Gumbel leaves 'Today' on top TV: After 15 years on NBC's top-rated morning show, journalist sees a different tomorrow.

January 03, 1997|By Chris Kaltenbach | Chris Kaltenbach,SUN STAFF

Almost 15 years since he first sat in it, Bryant Gumbel is today vacating the host chair on NBC's "Today," leaving under his own power, with nary a hint of the cattle prod used on some of his predecessors.

Did anyone ever suspect it would happen any other way? After the debacle that followed their roughshod treatment of Jane Pauley a few years back, there's no way the honchos at NBC were going to push Gumbel out the door. And any attempt to treat him the way Deborah Norville was treated, hung out to dry as the sacrificial lamb to her bosses' boneheadedness, probably would have resulted in bloodshed at Rockefeller Center.

No, you always knew the supremely confident Gumbel would leave on his own terms, probably at the height of his power, with his formidable skills and ponderous dignity intact.

Which is exactly what's happening. When Matt Lauer takes over as "Today" host on Monday, he does so with his predecessor's blessing. Although only 48, Gumbel announced at the beginning of last year that he would leave "Today" at the end of it -- for no better reason than that he wanted to. Since then, he's been performing a sort of goodbye tour of the airwaves, bringing in all sorts of big-name interviewees and granting the occasional interview.

Heck, the guy's so confident in his abilities, so sure of his future and his bankability, that he doesn't even have another job lined up. ABC and CBS are courting him with all sorts of prime-time offers, and NBC has made no secret of its desire to keep him around. But so far, Gumbel has kept his mouth shut, content to watch the accolades pile up and the rumor mill grind away.

A decade-and-a-half ago, Gumbel started as a sports reporter thrown into the lion's den of news. "How will he ever survive?" some pundits, the more polite ones, asked. "How can we take him seriously?" others wondered.
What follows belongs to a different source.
DFT results

When a sheet of VPO3 (two layers, parallel, O over a deeper O) is calculated with r²SCAN+rVV10 (remark: doubtful: it includes the strain energy of another functional's geometry), the bilayer E_bind per unit area is 1.704 J/m^2. We ran GGA-PBEsol on Zn2CdMgTe4 [No. 156] (1 + 1 superlattice) and found that its heat of formation is -0.48 eV atom⁻¹. When WSeS [No. 164] (2 + 2 superlattice) is calculated with r²SCAN+D3(BJ), the reciprocal of the direction-averaged inverse hole effective mass is 0.753 m_e and the highest Γ-point phonon frequency of the simulation cell is 427.4 cm⁻¹. When GaAlPAs [No. 115] (4 + 4 superlattice) is calculated with GGA-PBEsol, the density is 3.912 g/cm³, the mean nearest-neighbor separation is 2.394 Å, the unit-cell parameter a is 3.933 Å, the c is 22.24 Å, the Ga–neighbour distance averaged over the 4 closest atoms is 2.405 Å and the Al–neighbour distance averaged over the 4 closest atoms is 2.412 Å. When BiNa3 (6-layer polytype, P63/mmc) is measured, the band gap is 0.07 eV (film, 3 layers, 4.5 K, scanning tunnelling spectroscopy). When hexagonal BiNa3 [No. 194] is calculated with HSE06+D3(BJ), the theoretical bandgap energy is 0.24 eV. We ran r2SCAN meta-GGA on NiAuMg2 [P4/mmm] and found that its DOS within ~0.4 eV of E_F is 0.455 states/eV per atom. When NbTaCN [No. 187] (4 + 4 superlattice) is calculated with MS2, the DOS within ~0.4 eV of E_F is 0.457 states/eV per atom. When Co3Fe [No. 25] is calculated with optB86b-vdW, the DOS within ~0.4 eV of E_F is 1.275 states/eV per atom, the spin polarization near the Fermi level is -45.78 % and the largest local magnetic moment (spin contribution) is 2.426 μB. We ran r2SCAN meta-GGA on Ga3AlSb2As2 [Amm2] (1 + 1 superlattice) and found that its V/N is 25.8 Å³ per atom. When CsRbCu2S4 [Amm2] (3 + 3 superlattice) is calculated with r²SCAN+D3(BJ) (remark: doubtful: it includes the strain energy of another functional's geometry), the heat of formation is -0.71 eV atom⁻¹. We ran r2SCAN meta-GGA on In2PSb [No. 160] and found that its DOS within ~0.4 eV of E_F is 0.054 states/eV per atom. When a 2D sheet of CdI2 (two layers, turned 180°, I over a deeper I) is calculated with GGA-PBEsol, the theoretical minimum direct band gap is 2.436 eV. We ran PET-OMAD-S (machine-learned potential) on Ga2In2Sb3P [No. 35] (1 + 1 superlattice) and found that its isotropic aggregate V_S is 2.039 km/s and its θ_D from elastic constants is 220.6 K. We ran DFT-LDA on a 2D sheet of SnS2 (two layers, parallel, S over S) and found that its E_vac − E_CBM is 5.60 eV. When W2Mo2S4Se3Te [No. 6] (2 + 2 superlattice) is calculated with rSCAN (remark: doubtful: it includes the strain energy of another functional's geometry), the heat of formation is -0.74 eV atom⁻¹. When a 2D sheet of InSbSeTe2 is calculated with HSE06@PBE, the theoretical bandgap energy is 1.05 eV. We ran GGA-PBE on NbZrHfN3 [No. 156] and found that its DOS within ~0.4 eV of E_F is 0.363 states/eV per atom. When a sheet of BSb (two layers, turned 180°, Sb over Sb) is calculated with DFT-LDA, the bilayer E_bind per unit area is 0.201 J/m^2. We ran GGA-PBE on ZrHfC2 [No. 187] and found that its heat of formation is -0.78 eV atom⁻¹. When a 2D sheet of WS2 (two layers, turned 180°, S over W) is calculated with SCAN, the theoretical minimum direct band gap is 1.927 eV. When a 2D sheet of BiSbSe2Te is calculated with HSEsol, the theoretical minimum direct band gap is 1.724 eV. When NaCsS [No. 129] is calculated with PBE+D3(BJ), the static dielectric constant is 8.9. When RuBiO3 [No. 161] is calculated with r2SCAN meta-GGA, the heat of formation is -1.09 eV atom⁻¹. We ran PET-OMat-S (machine-learned potential) on In2AlScN4 [No. 13] (2 + 2 superlattice) and found that its K_0 is 180 GPa. We ran revPBE+D3(BJ) on a sheet of CuI (two layers, parallel, I over I) and found that its ionization energy is 4.58 eV. We ran PET-OMAD-S (machine-learned potential) on AlCuPtAg [No. 123] (2 + 2 superlattice) and found that its V/N is 14.2 Å³ per atom. We ran DFT-LDA on Mo2TiHfCN3 [No. 156] (1 + 1 superlattice) (remark: doubtful) and found that its DOS within ~0.4 eV of E_F is 0.631 states/eV per atom. We ran r²SCAN+rVV10 on a 2D sheet of Bi2PbTe4 (two layers, turned 180°, Te over a deeper Te) and found that its theoretical bandgap energy is 0.90 eV. When a 2D sheet of MoSe2 (two layers, turned 180°, Se over Se) is calculated with rev-vdW-DF2, the bilayer E_bind per unit area is 0.235 J/m^2. We ran DFT-LDA on Mo2W2NbTa [No. 39] (2 + 2 superlattice) and found that its Nb–neighbour distance averaged over the 8 closest atoms is 2.754 Å. When a 2D sheet of GaInSeTe is calculated with DFT-LDA (remark: doubtful: it includes the strain energy of another functional's geometry), the heat of formation is -0.29 eV atom⁻¹. When a 2D sheet of GeSSe (two layers, turned 180°, S over S) is calculated with DFT-LDA (remark: doubtful), the work function is 5.69 eV.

What's more, Gumbel was a black man in a high-profile job previously reserved for whites. He was breaking all sorts of new ground, and many wondered if the task would be too much for him.

But Gumbel proved a survivor. He knew he was not exactly lovable, knew there were a lot of people out there who found him arrogant, whom he made uncomfortable. But nobody ever questioned his skills as an interviewer: Few TV journalists worked harder to prepare themselves, and even fewer were as willing to ask the tough questions. "Fawning" is an adjective rarely ascribed to Bryant Gumbel.

Sure, there were missteps along the way. His "feud" with David Letterman, which began when the precocious bad boy of late night used a megaphone to disrupt an outdoor taping of "Today," struck some people as egregiously humorless. The famous memo in which he knocked affable weatherman Willard Scott, hero to 100-year-olds everywhere, earned him considerable enmity.

And a tendency to wear his liberal heart on his sleeve earned him brickbats from conservatives. An editorial in the Detroit News last month concluded by lamenting, "Despite his obvious talent, Mr. Gumbel never seemed to rise above his role as a shill for the liberal causes he favored."

But the proof is in the numbers, and Gumbel's numbers have been pretty good. "Today" has been the highest-rated morning program for most of Gumbel's tenure, including every week for ** the past year. Apparently, he never ticked that many people off.